An Interview with Andy Hepworth: Art Director for Tsuro: Luxury Limited Edition
Calliope family, we don’t talk about Andy Hepworth enough. Andy is not only our incredible Art Director for Calliope Games, but we also have him to thank for the gorgeous designs of several of our games, including Tsuro: Luxury Limited Edition. In fact, designing this elegant version of Tsuro is the reason Andy joined the team in the first place! And now here he is, *mumble* years later, heading up all of Calliope Games’s art and artists.
Andy is definitely the quietest of the Calliope team, but we got him to open up a bit and chat about the development of this incredible undertaking.

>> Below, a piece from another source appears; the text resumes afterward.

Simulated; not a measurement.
{"step": "CH3NHCCH2* → CH2CNHCH2* + H*", "face": "Rh(111)", "about": "Part of a network of reactions for the thermal atomic layer deposition of Rh on itself. The slab was cut from the crystal at rev-vdW-DF2's lattice (a = 3.811 Å), and is 6.6 Å thick, with its lowest 50% of atoms held. In rev-vdW-DF2's tests of this slab with Cl, CO and an adatom, a finer k-mesh than the energies' moved an energy of adsorption by up to 0.01 eV (0.6%), a wider cell (where the site was the same) by 0.04 eV (2.1%), and more held layers by 0.06 eV (3.0%), where the percentages are of those energies' mean size. The clean slab has no moment in rev-vdW-DF2, but r²SCAN+rVV10 has a magnetic state that is 3 meV an atom lower, which isn't used.", "method": "Plane-wave PAW DFT in our DFT code. rev-vdW-DF2 made the structures and vibrations, from starts that learned potentials proposed, and r²SCAN+rVV10, optB88-vdW and RPBE are single points on those structures. optB88-vdW is close kin to rev-vdW-DF2, so their agreement shows little, and RPBE has no dispersion, so it binds large fragments too weakly. A star marks what is adsorbed. Each fragment is alone in its cell on a clean face, where a film that grows is crowded and rough. Energies are electronic, with no zero-point energy unless they say so. The slab is Rh64, with its lowest 32 atoms held, in a cell of 1.01 nm² by 25 Å, with a dipole correction. Its k-mesh is 2×2 shifted for structures and 3×3 shifted for energies, which are extrapolated from a Gaussian smearing of 0.2 eV. Each energy had a search for lower electronic states. rev-vdW-DF2's also tested for a magnet, and the other methods have spin only where it found one. Reactants and products are each at their lowest found, and apart, from runs that aren't among those timed here. Atoms count as bonded within 1.22 times the sum of their covalent radii plus 0.1 Å, and hollows of different stacking aren't told apart.", "search": "The learned potential PET-MAD began 18 scans and 40 guesses with the bonds half made, and refined the lowest, which it also tried at 24 other places. Another learned potential climbed from 32 copies of the lowest tops. DFT tried 3 of the lowest paths, and a lower one may exist. Moves between sites and conformers are taken to be faster than the step. One calculator jumped between all these structures, which is the likely cause of any warning on its trajectory's energy.", "known_errors": ["Against 15 barriers of small molecules on Ru, Rh, Ir and NiAl, derived from measurements (three are those of functionals that match molecular beams, one of them RPBE), the mean absolute error was 0.41 eV (46% of the mean size) in rev-vdW-DF2, 0.50 (55%) in r²SCAN+rVV10, 0.35 (39%) in optB88-vdW and 0.16 (18%) in RPBE. On average rev-vdW-DF2 put the 7 from the gas 0.56 eV (77%) too low, the 5 splittings on the surface 0.29 eV (31%) too low and the 3 recombinations 0.28 eV (22%) too high. In rev-vdW-DF2, 29 differences between them of over 0.2 eV (0.87 on average) were 58% off, and 86% had the right sign. So rev-vdW-DF2 missed our pass mark (0.2 eV and 25%, with differences under 50% off and 85% right in sign). RPBE met it. Trends between faces are barely tested. No measured case had a halogen, a precursor or a large ligand, or was on Mo or a silicide.", "A random 162 steps were searched again on PET-MAD alone, about three times as hard and from another seed. In rev-vdW-DF2 its top was over 0.1 eV lower (about 14% of a typical barrier) in 24, and that much higher in 11. Only 10 of the lower ones were converged saddles that lead to the products, and those were at most 0.5 eV lower.", "As a test of the program alone, VASP made r²SCAN+rVV10 single points on the same structures for 83 steps of smaller fragments without spin. Its barriers differed from our DFT code's by a mean 0.003 eV (0.5% of their mean size), and by at most 0.01."], "outcome": "The top is a saddle that was converged on DFT's forces, with a negative curvature along its mode. DFT relaxations from its two sides gave the structures before and after it.", "top_above_the_reactants_eV": {"rev-vdW-DF2": 0.71, "r²SCAN+rVV10": 0.77, "optB88-vdW": 0.79, "RPBE": 0.79, "range": "0.08 eV, 10% of their mean size (0.08 eV without RPBE)"}, "reaction_energy_eV": {"rev-vdW-DF2": -0.1, "r²SCAN+rVV10": -0.17, "optB88-vdW": -0.02, "RPBE": 0.09, "range": "0.26 eV, of values near zero (0.15 eV without RPBE)", "signs": "differ"}, "rates": {"about": "By transition-state theory, at kT/h over the highest in free energy of the top and the two sides, with no tunnelling, diffusion or count of equivalent paths. Where two fragments meet, a constant is per site, and is to be multiplied by both coverages. The adsorbate's atoms vibrate harmonically on a rigid slab, with imaginary modes and those under 50 cm⁻¹ raised to that, which understates the entropy of what is loosely bound.", "°C": [200, 300, 400], "forward": {"rev-vdW-DF2_zero_point_change_to_the_top_eV": -0.22, "rev-vdW-DF2_prefactor_over_the_top_at_300_°C_per_s": "1.1e+13", "log10_rate_constant_per_s": {"rev-vdW-DF2": [7.7, 8.7, 9.4], "r²SCAN+rVV10": [7.0, 8.2, 9.0], "optB88-vdW": [6.8, 8.0, 8.8], "RPBE": [6.8, 8.0, 8.8], "range": [0.9, 0.7, 0.6], "range_without_RPBE": [0.9, 0.7, 0.6]}}, "backward": {"rev-vdW-DF2_zero_point_change_to_the_top_eV": -0.05, "rev-vdW-DF2_prefactor_over_the_top_at_300_°C_per_s": "2.7e+13", "log10_rate_constant_per_s": {"rev-vdW-DF2": [5.3, 6.8, 7.9], "r²SCAN+rVV10": [3.8, 5.6, 6.8], "optB88-vdW": [5.3, 6.8, 7.9], "RPBE": [6.5, 7.8, 8.7], "range": [2.7, 2.2, 1.9], "range_without_RPBE": [1.5, 1.2, 1.1]}}}, "in_rev-vdW-DF2": {"apart": {"CH3NHCCH2*": "C to 1 Rh; C to 2 Rh; N to 1 Rh", "CH2CNHCH2*": "C to 1 Rh (×2); C to 3 Rh; N to 1 Rh", "H*": "H to 3 Rh"}, "along_the_path": {"before": {"eV_against_the_top_on_the_structures_mesh": -0.43, "parting_C7–H9_Å": 1.12, "bonded": "C to 1 Rh; C to 2 Rh"}, "top": {"eV_against_the_top_on_the_structures_mesh": 0.0, "parting_C7–H9_Å": 1.51, "bonded": "C to 1 Rh (×2); C to 2 Rh; H to 1 Rh"}, "after": {"eV_against_the_top_on_the_structures_mesh": -0.55, "parting_C7–H9_Å": 2.44, "bonded": "C to 1 Rh (×2); C to 2 Rh; H to 3 Rh"}}, "at_the_top": {"bonds_to_the_slab_Å": {"C1–Rh(s)": [2.09], "C4–Rh(s)": [2.03, 2.18], "C7–Rh(s)": [2.25], "H9–Rh(s)": [1.67]}, "own_bonds_Å": {"C1–C4": 1.47, "C4–N5": 1.36, "N5–C7": 1.42}, "bader_charge_e": -0.11, "bader_charges_e": {"C1": -0.11, "C4": 0.28, "N5": -1.1, "C7": 0.25}, "work_function_eV": {"clean": 5.43, "with_it": 4.33}, "d_band_centre_of_the_bonded_atoms_when_clean_eV": -1.77, "largest_move_of_a_slab_atom_Å": 0.11, "wavenumbers_cm-1": "906i 119 142 172 216 251 339 400 425 483 541 589 612 670 933 952 1014 1051 1109 1186 1259 1363 1393 1441 1674 2902 2910 2968 3014 3397", "structure_Å": "C1 0.00 0.00 2.05; H2 0.80 0.57 2.54; H3 -0.22 -0.94 2.59; C4 -1.18 0.80 1.68; N5 -2.15 1.07 2.60; H6 -2.15 0.51 3.46; C7 -3.27 1.90 2.34; H8 -3.01 2.97 2.28; H9 -4.21 1.22 1.37; H10 -4.05 1.75 3.09; Rh(s) 0.64 -0.36 0.09; Rh(s) -2.09 -0.34 0.06; Rh(s) -0.75 2.00 0.10; Rh(s) -3.48 2.02 0.10"}}, "run_times": ["a search for a fragment's poses with the learned potential PET-MAD (74 atoms): 352 s on 16 vCPUs (Intel Xeon).", "a search for a step's saddles with the learned potential PET-MAD (74 atoms): 574 s on 16 vCPUs (Intel Xeon).", "rev-vdW-DF2 search for a saddle and its ends in our DFT code, with the learned potential PET-MAD choosing the steps, 2 runs (74 atoms): 330 to 1,075 s each on 16 vCPUs (AMD EPYC, Intel Xeon).", "rev-vdW-DF2 relaxation of a slab in our DFT code (64 atoms): 27 s on 16 vCPUs (AMD EPYC).", "rev-vdW-DF2 single point on a slab in our DFT code, with a search for lower electronic states, 3 runs (64 to 74 atoms): 18 to 381 s each on 16 vCPUs (AMD EPYC, Intel Xeon).", "r²SCAN+rVV10 single point on a slab in our DFT code, with a search for lower electronic states, 2 runs (64 to 74 atoms): 101 to 508 s each on 16 vCPUs (AMD EPYC, Intel Xeon).", "optB88-vdW single point on a slab in our DFT code, with a search for lower electronic states, 2 runs (64 to 74 atoms): 40 to 319 s each on 16 vCPUs (AMD EPYC, Intel Xeon).", "RPBE single point on a slab in our DFT code, with a search for lower electronic states, 2 runs (64 to 74 atoms): 29 to 39 s each on 16 vCPUs (AMD EPYC).", "searches for saddles and their ends with a learned potential, and not DFT (74 atoms): 19 s on one shared H100.", "rev-vdW-DF2 force constants of an adsorbate by finite differences in our DFT code, 2 runs (74 atoms): 608 to 1,992 s each on 16 vCPUs (Intel Xeon)."]}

How did you wind up on this project in the first place?
The first time we ever spoke, Ray asked: Did I know Tsuro: The Game of the Path? And would I like to create an entirely new version of it? The answers to those questions were “No, and hell yes!”. It sounded like an unusual, but cool job. After many discussions with Ray, it became clear that this wasn’t going to be just any re-skin of a game, this was to be a luxury version that would take themes and ideas from the original and run with them. A wooden box, resin tiles, metal pawns. A bamboo scroll rule-set and a roll-out canvas board. The kind of artifact that may have been passed down from one generation to the next.
I was a freelancer at the time, so Tsuro: Luxury Limited Edition was done as a one off, but I guess I did something right in the end since I’m now the Art Director for Calliope Games!

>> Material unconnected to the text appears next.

on BN, which was 2.2 eV too low. Three more were stopped unfinished.", "properties": {"electron barrier": {"bar": "missed, with an error in a change of substrate of 0.63 eV, against a bar of 0.40 and 1.31 for predicting no change", "least_change_taken_as_resolved": "0.65 eV"}, "hole barrier": {"bar": "missed, with an error in a change of substrate of 0.80 eV, against a bar of 0.40 and 1.71 for predicting no change", "least_change_taken_as_resolved": "0.8 eV"}}, "failed": {"a barrier's change between two metals on one substrate": "an error of 0.44 eV, against a bar of 0.40 and 0.38 for predicting no change", "work of separation": "an error in a change of 1.04 J/m², against a bar of 0.45 and 0.54 for predicting no change"}}, "known_limit": "Against measurements of liquid metals on crystals with a gap, this method's works of separation did worse than predicting no change. They are those of ideal, clean faces, and can be many times the measured ones, above all on diamond, SiC and nitrides.", "warnings": ["Nothing tests how far the two crystals would react in time, or whether this interface could be grown. Other faces, endings or oxygen contents can give very different values."], "caution": "Some of these results are doubtful; see the notes after them.", "substrate": {"formula": "CuSbS2", "space_group": "Pnma", "lattice_lengths_A": [6.042, 3.769, 14.415], "face": "(001)", "cells_in_the_ending": 1, "outer_planes_before_relaxing": "Sb, S at 0.5 Å, CuS at 1.6 Å", "on_the_relaxed_bare_face": "each element's outermost atom lies at a depth of 0.0 Å for Sb, 0.4 Å for S and 1.5 Å for Cu", "hse06_gap_eV": 1.64, "r2scan_rvv10_gap_without_spin_orbit_coupling_eV": 1.0, "spin_orbit_coupling_included": true, "bare_ionisation_energy_eV": 5.09, "bare_electron_affinity_eV": 3.45}, "film": {"formula": "Nb2B3", "space_group": "Cmcm", "lattice_lengths_A": [3.302, 19.476, 3.123], "face": "(010)", "cells_in_the_ending": 1, "outer_planes_before_relaxing": "Nb, B at 0.7 Å, B at 1.7 Å, Nb at 2.6 Å", "on_the_relaxed_bare_face": "each element's outermost atom lies at a depth of 0.0 Å for Nb and 0.7 Å for B", "note": "The lattice lengths are the unstrained crystal's, and the bare levels the strained film's.", "bare_work_function_eV": 4.34}, "fit": "7 cells of Nb₂B₃(010) on 3 of CuSbS₂(001), with [201] along [1-10], in 68.3 Å² and 236 atoms; the film is strained by −2.0% and −3.5% in the plane and +1.6% along its normal", "values": {"electron_barrier_eV": 0.85, "hole_barrier_eV": 0.79, "work_of_separation_J_per_m2": 2.71, "shortest_distance_across_A": 2.4, "interface_dipole_eV": 0.03}, "standard_errors": {"electron_barrier_eV": 0.09, "hole_barrier_eV": 0.09, "interface_dipole_eV": 0.3, "shortest_distance_across_A": 0.05}, "definitions": {"electron_barrier_eV": "The substrate's conduction edge less the Fermi level.", "hole_barrier_eV": "The Fermi level less the substrate's valence edge.", "work_of_separation_J_per_m2": "The energy to part the interface into two relaxed slabs, with the film still strained.", "shortest_distance_across_A": "The shortest distance between an atom of the substrate and one of the film.", "interface_dipole_eV": "How far joining raises the film's levels against the substrate's, from where a common vacuum level puts them.", "standard_errors": "Rough allowances for tied endings, a field in a slab, charge in r²SCAN's bands or a semimetal's gap on the k-mesh. They aren't statistical, and leave out the method's own error."}, "search": ["the learned potential PET-MAD, with D3's dispersion, relaxed 32 placings of 2 pairs of endings, and has a work of separation of 2.71 J/m² for this one", "CuSbS₂ ends, before relaxing and in one cell of its face, in Sb, S at 0.5 Å, CuS at 1.6 Å", "Nb₂B₃ ends, before relaxing and in one cell of its face, in Nb, B at 0.7 Å, B at 1.7 Å, Nb at 2.6 Å"], "other_endings": ["in the same DFT with CuSbS₂ ending in CuS, S at 1.2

What were your inspirations? What did you start designing first?
I’ve had a long appreciation of Japanese art, starting with manga and anime, but a year living in the country allowed me to draw upon all kinds of cultural and historic experiences that washed over me during my stays there. I think I started with the box first. I mean, that was the most important thing. You have to want to open the box, or else you don’t get to see the rest of it!

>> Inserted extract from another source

0.1667, 1.0, 0.062], ["C", 0.3333, 0.3333, 0.062], ["C", 0.5, 0.6667, 0.062], ["C", 0.5, 0.1667, 0.062], ["C", 0.6667, 0.5, 0.062], ["C", 0.8333, 0.8333, 0.062], ["C", 0.6667, 1.0, 0.062], ["C", 0.8333, 0.3333, 0.062], ["C", 0.0, 0.6667, 0.062], ["C", 0.0, 0.1667, 0.062], ["Si", 0.1667, 0.5, 0.0993], ["Si", 0.3333, 0.8333, 0.0993], ["Si", 0.1667, 1.0, 0.0993], ["Si", 0.3333, 0.3333, 0.0993], ["Si", 0.5, 0.6667, 0.0993], ["Si", 0.5, 0.1667, 0.0993], ["Si", 0.6667, 0.5, 0.0993], ["Si", 0.8333, 0.8333, 0.0993], ["Si", 0.6667, 1.0, 0.0993], ["Si", 0.8333, 0.3333, 0.0993], ["Si", 0.0, 0.6667, 0.0993], ["Si", 0.0, 0.1667, 0.0993], ["C", 0.1667, 0.6667, 0.1118], ["C", 0.3333, 0.0, 0.1118], ["C", 0.1667, 0.1667, 0.1118], ["C", 0.3333, 0.5, 0.1118], ["C", 0.5, 0.8333, 0.1118], ["C", 0.5, 0.3333, 0.1118], ["C", 0.6667, 0.6667, 0.1118], ["C", 0.8333, 0.0, 0.1118], ["C", 0.6667, 0.1667, 0.1118], ["C", 0.8333, 0.5, 0.1118], ["C", 0.0, 0.8333, 0.1118], ["C", 0.0, 0.3333, 0.1118], ["Si", 0.1667, 0.6667, 0.149], ["Si", 0.3333, 0.0, 0.149], ["Si", 0.1667, 0.1667, 0.149], ["Si", 0.3333, 0.5, 0.149], ["Si", 0.5, 0.8333, 0.149], ["Si", 0.5, 0.3333, 0.149], ["Si", 0.6667, 0.6667, 0.149], ["Si", 0.8333, 0.0, 0.149], ["Si", 0.6667, 0.1667, 0.149], ["Si", 0.8333, 0.5, 0.149], ["Si", 0.0, 0.8333, 0.149], ["Si", 0.0, 0.3333, 0.149], ["C", 1.0, 0.5, 0.1613], ["C", 0.1667, 0.8333, 0.1613], ["C", 0.0, 0.0, 0.1613], ["C", 0.1667, 0.3333, 0.1613], ["C", 0.3333, 0.6667, 0.1613], ["C", 0.3333, 0.1667, 0.1613], ["C", 0.5, 0.5, 0.1613], ["C", 0.6667, 0.8333, 0.1613], ["C", 0.5, 1.0, 0.1613], ["C", 0.6667, 0.3333, 0.1613], ["C", 0.8333, 0.6667, 0.1613], ["C", 0.8333, 0.1667, 0.1613], ["Si", 1.0, 0.5, 0.1987], ["Si", 0.1667, 0.8333, 0.1987], ["Si", 0.0, 0.0, 0.1987], ["Si", 0.1667, 0.3333, 0.1987], ["Si", 0.3333, 0.6667, 0.1987], ["Si", 0.3333, 0.1667, 0.1987], ["Si", 0.5, 0.5, 0.1987], ["Si", 0.6667, 0.8333, 0.1987], ["Si", 0.5, 1.0, 0.1987], ["Si", 0.6667, 0.3333, 0.1987], ["Si", 0.8333, 0.6667, 0.1987], ["Si", 0.8333, 0.1667, 0.1987], ["C", 0.1667, 0.6667, 0.2111], ["C", 0.3333, 0.0, 0.2111], ["C", 0.1667, 0.1667, 0.2111], ["C", 0.3333, 0.5, 0.2111], ["C", 0.5, 0.8333, 0.2111], ["C", 0.5, 0.3333, 0.2111], ["C", 0.6667, 0.6667, 0.2111], ["C", 0.8333, 0.0, 0.2111], ["C", 0.6667, 0.1667, 0.2111], ["C", 0.8333, 0.5, 0.2111], ["C", 0.0, 0.8333, 0.2111], ["C", 0.0, 0.3333, 0.2111], ["H", 0.1667, 0.6667, 0.2322], ["H", 0.3333, 0.0, 0.2322], ["H", 0.1667, 0.1667, 0.2322], ["H", 0.3333, 0.5, 0.2322], ["H", 0.5, 0.8333, 0.2322], ["H", 0.5, 0.3333, 0.2322], ["H", 0.6667, 0.6667, 0.2322], ["H", 0.8333, 0.0, 0.2322], ["H", 0.6667, 0.1667, 0.2322], ["H", 0.8333, 0.5, 0.2322], ["H", 0.0, 0.8333, 0.2322], ["H", 0.0, 0.3333, 0.2322], ["O", 0.0152, 0.4634, 0.8157], ["Nb", 0.1906, 0.6657, 0.9009], ["Nb", 0.8385, 0.8257, 0.599], ["O", 0.167, 0.5572, 0.8684], ["Nb", 0.6748, 0.0281, 0.5984], ["O", 0.687, 0.4071, 0.684], ["O", 0.6876, 0.3547, 0.9666], ["O", 0.6948, 0.4583, 0.6184], ["O", 0.0871, 0.0766, 0.8838], ["O", 0.5586, 0.6607, 0.8621], ["O", 0.0089, 0.8409, 0.917], ["O", 0.6667, 0.6919, 0.6156], ["O", 0.7766, 0.9257, 0.8827], ["O", 0.4765, 0.9787, 0.9675], ["O", 0.3245, 0.1527, 0.5726], ["O", 0.1776, 0.1407, 0.726], ["O", 0.174, 0.8586, 0.5731], ["O", 0.6867, 0.2986, 0.8186], ["Nb", 0.4551, 0.8246, 0.9444], ["O", 0.7718, 0.674, 0.6744], ["O", 0.0388, 0.9916, 0.9664], ["O", 0.1826, 0.1658, 0.6157], ["O", 0.3571, 0.4831, 0.616], ["Nb", 0.6664, 0.5443, 0.9407], ["Nb", 0.8376, 0.3662, 0.7939], ["O", 0.2673, 0.6381, 0.647], ["O", 0.9939, 0.5008, 0.9688], ["Nb", 0.698, 0.3664, 0.7252], ["Nb", 0.727, 0.076, 0.8928], ["O", 0.671, 0.3304, 0.5721], ["O", 0.4873, 0.6373, 0.6797], ["Ge", 0.8158, 0.8596, 0.6763], ["O", 0.7759, 0.4801, 0.9239], ["O", 0.8184, 0.9842, 0.6113], ["O", 0.9079, 0.1895, 0.8709], ["O", 0.437, 0.9036, 0.6721], ["Nb", 0.1397, 0.9311, 0.6564], ["O", 0.4815, 0.3935, 0.9237], ["Nb", 0.0256, 0.1351, 0.8537], ["O", 0.0096, 0.4634, 0.6769], ["Nb", 0.1898, 0.009, 0.5959], ["O", 0.6586, 0.7873, 0.8034], ["O", 0.8533, 0.9104, 0.71], ["O", 0.3289, 0.6734, 0.9684], ["Nb", 0.1466, 0.9325, 0.9412], ["O", 0.3539, 0.1711, 0.9702], ["Nb", 0.8946, 0.5526, 0.6794], ["O", 0.8385, 0.2134, 0.9659], ["Nb", 0.0322, 0.8733, 0.8749], ["O", 0.9644, 0.4882, 0.5755], ["O", 0.7577, 0.2462, 0.7224], ["Nb", 0.3268, 0.2912, 0.9464], ["O", 0.8336, 0.6912, 0.5723], ["O", 0.1579, 0.8025, 0.8769], ["O", 0.6647, 0.6811, 0.9175], ["O", 0.6652, 0.8285, 0.5725], ["Ge", 0.19, 0.3264, 0.6076], ["O", 0.5241, 0.0007, 0.573], ["O", 0.8843, 0.9928, 0.7679], ["O", 0.3592, 0.6779, 0.9152], ["O", 0.1496, 0.8191, 0.9701], ["Nb", 0.8572, 0.3745, 0.9439], ["O", 0.3244, 0.6026, 0.8217], ["Ge", 0.1575, 0.4875, 0.8367], ["O", 0.0409, 0.5266, 0.9193], ["O", 0.947, 0.5191, 0.6323], ["O", 0.8927, 0.5513, 0.715], ["O", 0.7778, 0.423, 0.765], ["Nb", 0.4714, 0.7833, 0.6563], ["O", 0.8167, 0.1478, 0.5722], ["O", 0.4995, 0.481, 0.9685], ["O", 0.8063, 0.2379, 0.9151], ["Nb", 0.7682, 0.9901, 0.7954], ["O", 0.7096, 0.1914, 0.6171], ["O", 0.6148, 0.8212, 0.9655], ["O", 0.1584, 0.3208, 0.8405], ["O", 0.6002, 0.0807, 0.8682], ["O", 0.819, 0.1966, 0.7836], ["Ge", 0.0903, 0.4986, 0.6445], ["O", 0.377, 0.0646, 0.8302], ["O", 0.3574, 0.6668, 0.5731], ["O", 0.8407, 0.711, 0.8739], ["Ge", 0.3325, 0.1857, 0.7064], ["O", 0.8032, 0.6576, 0.9678], ["Nb", 0.4876, 0.6442, 0.5962], ["O", 0.9918, 0.9733, 0.6639], ["O", 0.5879, 0.9925, 0.8082], ["O", 0.6873, 0.8905, 0.663], ["O", 0.0038, 0.8608, 0.6187], ["O", 0.4875, 0.2266, 0.7248], ["Nb", 0.5161, 0.6329, 0.8248], ["O", 0.5996, 0.9467, 0.9181], ["O", 0.058, 0.7474, 0.6695], ["O", 0.1954, 0.3295, 0.9665], ["Nb", 0.7947, 0.3947, 0.6031], ["O", 0.5157, 0.4789, 0.8159], ["O", 0.882, 0.0592, 0.824], ["Nb", 0.9931, 0.9809, 0.7368], ["O", 0.6028, 0.53, 0.7218], ["O", 0.0289, 0.95, 0.8422], ["Ge", 0.6993, 0.7377, 0.8846], ["O", 0.2339, 0.1271, 0.9256], ["O", 0.509, 0.5228, 0.5716], ["Nb", 0.5536, 0.1062, 0.8318], ["O", 0.3843, 0.3356, 0.686], ["O", 0.2648, 0.0404, 0.6837], ["O", 0.0075, 0.9888, 0.5734], ["O", 0.165, 0.3348, 0.5739], ["O", 0.2712, 0.9776, 0.627], ["O", 0.5204, 0.8335, 0.6172], ["Nb", 0.5623, 0.5184, 0.688], ["O", 0.0278, 0.8463, 0.7446], ["O", 0.0658, 0.3445, 0.6274], ["O", 0.2738, 0.8518, 0.9261]]}, "definitions": "The barrier for holes is the channel's valence edge less the insulator's, and that for electrons is the insulator's conduction edge less the channel's. By our own rule, the glass's valence edge passes over one filled level for every 20 anions, which in oxides usually puts it 0.2 to 0.7 eV under the highest, and with nitrogen can put it further. Its conduction edge passes over up to as many empty levels that are spread over fewer than ten atoms.", "run_times": ["r²SCAN and HSE06 on the channel's crystal (8 atoms): 8 s on 16 vCPUs (Intel Xeon).", "melt, quench and vibrations of the glass with PET-MAD, 6 runs (102 atoms): 1,101 to 1,796 s each on 4 vCPUs (AMD EPYC, Intel Xeon).", "r²SCAN relaxation of the glass in the DFT code, 6 runs (102 atoms): 315 to 978 s each on 16 vCPUs (AMD EPYC, Intel Xeon).", "levels of the glass in the DFT code, once with HSE06 and twice with dielectric-dependent PBE0, 6 runs (102 atoms): 487 to 1,802 s each on 16 vCPUs (Intel Xeon).", "melt and quench of the insulator on the channel with PET-MAD, 10 runs (282 atoms): 559 to 1,626 s each on 16 vCPUs (AMD EPYC, Intel Xeon).", "r²SCAN relaxation of the stack in the DFT code, 10 runs (378 atoms): 325 to 1,506 s each on 16 vCPUs (Intel Xeon)."]}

Was there ever a time you thought you couldn’t get it done? How did you overcome that?
The tricky part was designing the miniatures, and making sure each was unique but functioned as a playing piece too. I wasn’t sure we could make each one work. A lot of sketches ended on the cutting room floor, but the more I drew, the more they developed in new and initially unexpected directions. Now, however, we have physical prototypes in our hands, and artwork which had long been dormant in my brain has awoken. In the end I think we pulled it off. Then I had to do a turn-around reference for the sculptor…
How did it feel seeing your artwork come to life?
Absolutely incredible. Breathtaking. Flat fold-out designs that began as pencil sketches became digital paintings, and have now been carved from babinga wood and given a lustre and feel that I could not have anticipated. The roundel of the dragon and phoenix is both embroidered on a lustrous bag for the tiles and rendered as an ancient canvas playing surface for the game board. The tiles have been etched and finished to resemble the original stone texture that formed the basis for tile designs. Even the bamboo scroll – an idea that seemed too ambitious to make reality – has found form and further evokes what I certainly hope will be a timeless version of Tsuro.